§ **WORK ITEM**: For every line in the material, produce an exact copy.
*** Opening of DATASET CONTENT ***
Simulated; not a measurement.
{"material": "amorphous LaTaO₄ on GaSb", "family": "amorphous insulators on silicon, germanium and other cubic channels", "design": {"channel": "GaSb", "host": "La", "guest": "Ta", "share": 0.5, "nitrogen": 0}, "what": "one periodic stack of amorphous LaTaO₄ and GaSb(001), with two interfaces", "formula": "Ga48La24Ta24O108Sb40", "method": "A stack is periodic, with two abrupt interfaces on GaSb(001), and has no native oxide, interlayer, hydrogen or fixed charge. Both of the channel's faces end in Ga. The insulator has just enough extra anions to take the electrons of the faces' cut bonds. The insulator was melted and quenched between the faces by the learned potential PET-MAD, with every mass set to 25 u, under restraints that keep the channel whole, its back bonds free of anions, the anions apart and the film unpolarised. Then r²SCAN relaxed it for up to about eight steps at one k-point, with the channel's inner planes held, and lined up the two sides by the potentials at their atoms. The insulator's edges are medians over 6 cells of the glass alone, which PET-MAD quenched and r²SCAN relaxed. They are from PBE0 with 1/ε∞ of exact exchange, in one snapshot of PET-MAD's zero-point and 300 K vibrations. The channel's edges are HSE06's at r²SCAN's lattice, with the valence edge raised as spin–orbit coupling raises r²SCAN's. The code is our DFT code, but for the channel's lattice and spin–orbit shift and the glass's ε∞, which are VASP's.", "check_against_measurements": {"summary": "This method failed its check, against internal photoemission from one group on 12 channels and photoemission from seven groups on silicon. Between channels, a change in the insulator's conduction edge over the channel's valence edge was 0.68 eV off (root mean square), where 0.5 was allowed and predicting no change gives 0.70. A change of insulator was 0.69 eV off for electrons, against 0.64, and 0.87 for holes, against 0.92. Without silica, both were about twice as far off as predicting no change. Against internal photoemission, the conduction edges of insulators other than silica lay 0.5 eV too low on silicon, on average, and 0.5 eV too high on germanium. Barriers for holes were 0.7 eV too high on average, and Al₂O₃'s and HfO₂'s on silicon 0.9 to 2.3 eV too high. Nine of the alloy channels weren't compared, SiGe among them. The channel's gap, which the barrier for electrons subtracts, is unchecked, as are the density, the permittivity and the bonds.", "properties": {}}, "caveats": ["The potential feels no long-range field, and it sets where the ions near the interface end up, and so the interface's dipole. Melting eight pairs again in r²SCAN moved their mean barriers by up to 0.7 eV, and the standard errors 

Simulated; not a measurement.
{"material": "Amm2 La₄O₄Se₃(110) on P-3m1 Nd₂O₂Se(01-11)", "family": "junctions of semiconductors and insulators", "design": {"substrate": "Nd2O2Se", "film": "La4O4Se3", "fit": 1}, "method": "One abrupt interface between two stoichiometric slabs in vacuum, at 0 K, with the film strained to the substrate. Indices are on the axes of each space group's standard setting. Each crystal was relaxed beforehand in r²SCAN+rVV10 in VASP. The learned potential PET-MAD ranked its faces and endings, and with D3 chose the arrangement, and but for magnetic metals and some other magnets set the film's thinning and inner displacements and each slab's far face, which DFT holds as they are. r²SCAN+rVV10 in our DFT code (PAW, 480 eV, dipole correction) relaxed up to 6 Å on each side of the interface, and the same atoms of each slab alone, for up to three pairs of endings. The values are those of the pair with the highest work of separation less the cost of its two cuts, which is the potential's less what the bare slabs gain in DFT. Band edges are those of the unstrained bulk crystals in HSE06, plus any spin–orbit shift from r²SCAN in VASP, lined up by the atoms' potentials in each slab's middle, and followed to the interface along any field there.", "check_against_measurements": {"summary": "The valence offsets were compared with published measurements on 103 pairs, whatever face was measured, and the conduction offsets on 40, many of them derived from measured gaps. They were 0.91 and 0.93 eV off (root mean square). Half of the valence offsets were within 0.38 eV, but 19 missed by over 1 eV, and the worst by 3.9 eV. Sorted afterwards, those with a face that is said to be made neutral by a partly filled plane, or with a warning of a field, did no better than predicting no change, and those with a gap of over 6 eV were about 1.2 eV off. The work and the dipole are unchecked. About a fifth of the library was added after this comparison: most of its magnets, ordered alloys and semimetals, every crystal of over 24 atoms, and those with Pr, Nd or a noble gas.", "properties": {"valence offset": {"bar": "missed, with a mean error in a change of 0.92 eV, against a bar of 0.35 and 1.76 for predicting no change", "least_change_taken_as_resolved": "0.95 eV"}, "conduction offset": {"bar": "missed, with a mean error in a change of 0.70 eV, against a bar of 0.35 and 1.42 for predicting no change", "least_change_taken_as_resolved": "0.95 eV"}}}, "known_limit": "Our DFT code often warns that a k-mesh, which is shifted off Γ, lacks the crystal's symmetry. For 107 bulk crystals with that warning, the HSE06 gaps were within 0.1 eV of VASP's. Its effect on the slabs is untested.", "warnings": ["The 4f electrons of Nd are held in the core, as for a trivalent atom, by pslibrary's PAW files with an added f projector that was set by agreement with VASP.", "In real Nd₂O₂Se, 4f levels can lie inside this gap, which may then be narrower, and neither code has them.", "Nothing tests how far the two crystals would react in time, or whether this interface could be grown. Other faces, endings or oxygen contents can give very different values."], "caution": "Some of these results are doubtful; see the notes after them.", "substrate": {"formula": "Nd2O2Se", "space_group": "P-3m1", "lattice_lengths_A": [3.991, 3.991, 7.023],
*** Close of DATASET CONTENT ***
§ **FINISHED TASK**:
Simulated; not a measurement.
{"material": "amorphous LaTaO₄ on GaSb", "family": "amorphous insulators on silicon, germanium and other cubic channels", "design": {"channel": "GaSb", "host": "La", "guest": "Ta", "share": 0.5, "nitrogen": 0}, "what": "one periodic stack of amorphous LaTaO₄ and GaSb(001), with two interfaces", "formula": "Ga48La24Ta24O108Sb40", "method": "A stack is periodic, with two abrupt interfaces on GaSb(001), and has no native oxide, interlayer, hydrogen or fixed charge. Both of the channel's faces end in Ga. The insulator has just enough extra anions to take the electrons of the faces' cut bonds. The insulator was melted and quenched between the faces by the learned potential PET-MAD, with every mass set to 25 u, under restraints that keep the channel whole, its back bonds free of anions, the anions apart and the film unpolarised. Then r²SCAN relaxed it for up to about eight steps at one k-point, with the channel's inner planes held, and lined up the two sides by the potentials at their atoms. The insulator's edges are medians over 6 cells of the glass alone, which PET-MAD quenched and r²SCAN relaxed. They are from PBE0 with 1/ε∞ of exact exchange, in one snapshot of PET-MAD's zero-point and 300 K vibrations. The channel's edges are HSE06's at r²SCAN's lattice, with the valence edge raised as spin–orbit coupling raises r²SCAN's. The code is our DFT code, but for the channel's lattice and spin–orbit shift and the glass's ε∞, which are VASP's.", "check_against_measurements": {"summary": "This method failed its check, against internal photoemission from one group on 12 channels and photoemission from seven groups on silicon. Between channels, a change in the insulator's conduction edge over the channel's valence edge was 0.68 eV off (root mean square), where 0.5 was allowed and predicting no change gives 0.70. A change of insulator was 0.69 eV off for electrons, against 0.64, and 0.87 for holes, against 0.92. Without silica, both were about twice as far off as predicting no change. Against internal photoemission, the conduction edges of insulators other than silica lay 0.5 eV too low on silicon, on average, and 0.5 eV too high on germanium. Barriers for holes were 0.7 eV too high on average, and Al₂O₃'s and HfO₂'s on silicon 0.9 to 2.3 eV too high. Nine of the alloy channels weren't compared, SiGe among them. The channel's gap, which the barrier for electrons subtracts, is unchecked, as are the density, the permittivity and the bonds.", "properties": {}}, "caveats": ["The potential feels no long-range field, and it sets where the ions near the interface end up, and so the interface's dipole. Melting eight pairs again in r²SCAN moved their mean barriers by up to 0.7 eV, and the standard errors 

Simulated; not a measurement.
{"material": "Amm2 La₄O₄Se₃(110) on P-3m1 Nd₂O₂Se(01-11)", "family": "junctions of semiconductors and insulators", "design": {"substrate": "Nd2O2Se", "film": "La4O4Se3", "fit": 1}, "method": "One abrupt interface between two stoichiometric slabs in vacuum, at 0 K, with the film strained to the substrate. Indices are on the axes of each space group's standard setting. Each crystal was relaxed beforehand in r²SCAN+rVV10 in VASP. The learned potential PET-MAD ranked its faces and endings, and with D3 chose the arrangement, and but for magnetic metals and some other magnets set the film's thinning and inner displacements and each slab's far face, which DFT holds as they are. r²SCAN+rVV10 in our DFT code (PAW, 480 eV, dipole correction) relaxed up to 6 Å on each side of the interface, and the same atoms of each slab alone, for up to three pairs of endings. The values are those of the pair with the highest work of separation less the cost of its two cuts, which is the potential's less what the bare slabs gain in DFT. Band edges are those of the unstrained bulk crystals in HSE06, plus any spin–orbit shift from r²SCAN in VASP, lined up by the atoms' potentials in each slab's middle, and followed to the interface along any field there.", "check_against_measurements": {"summary": "The valence offsets were compared with published measurements on 103 pairs, whatever face was measured, and the conduction offsets on 40, many of them derived from measured gaps. They were 0.91 and 0.93 eV off (root mean square). Half of the valence offsets were within 0.38 eV, but 19 missed by over 1 eV, and the worst by 3.9 eV. Sorted afterwards, those with a face that is said to be made neutral by a partly filled plane, or with a warning of a field, did no better than predicting no change, and those with a gap of over 6 eV were about 1.2 eV off. The work and the dipole are unchecked. About a fifth of the library was added after this comparison: most of its magnets, ordered alloys and semimetals, every crystal of over 24 atoms, and those with Pr, Nd or a noble gas.", "properties": {"valence offset": {"bar": "missed, with a mean error in a change of 0.92 eV, against a bar of 0.35 and 1.76 for predicting no change", "least_change_taken_as_resolved": "0.95 eV"}, "conduction offset": {"bar": "missed, with a mean error in a change of 0.70 eV, against a bar of 0.35 and 1.42 for predicting no change", "least_change_taken_as_resolved": "0.95 eV"}}}, "known_limit": "Our DFT code often warns that a k-mesh, which is shifted off Γ, lacks the crystal's symmetry. For 107 bulk crystals with that warning, the HSE06 gaps were within 0.1 eV of VASP's. Its effect on the slabs is untested.", "warnings": ["The 4f electrons of Nd are held in the core, as for a trivalent atom, by pslibrary's PAW files with an added f projector that was set by agreement with VASP.", "In real Nd₂O₂Se, 4f levels can lie inside this gap, which may then be narrower, and neither code has them.", "Nothing tests how far the two crystals would react in time, or whether this interface could be grown. Other faces, endings or oxygen contents can give very different values."], "caution": "Some of these results are doubtful; see the notes after them.", "substrate": {"formula": "Nd2O2Se", "space_group": "P-3m1", "lattice_lengths_A": [3.991, 3.991, 7.023],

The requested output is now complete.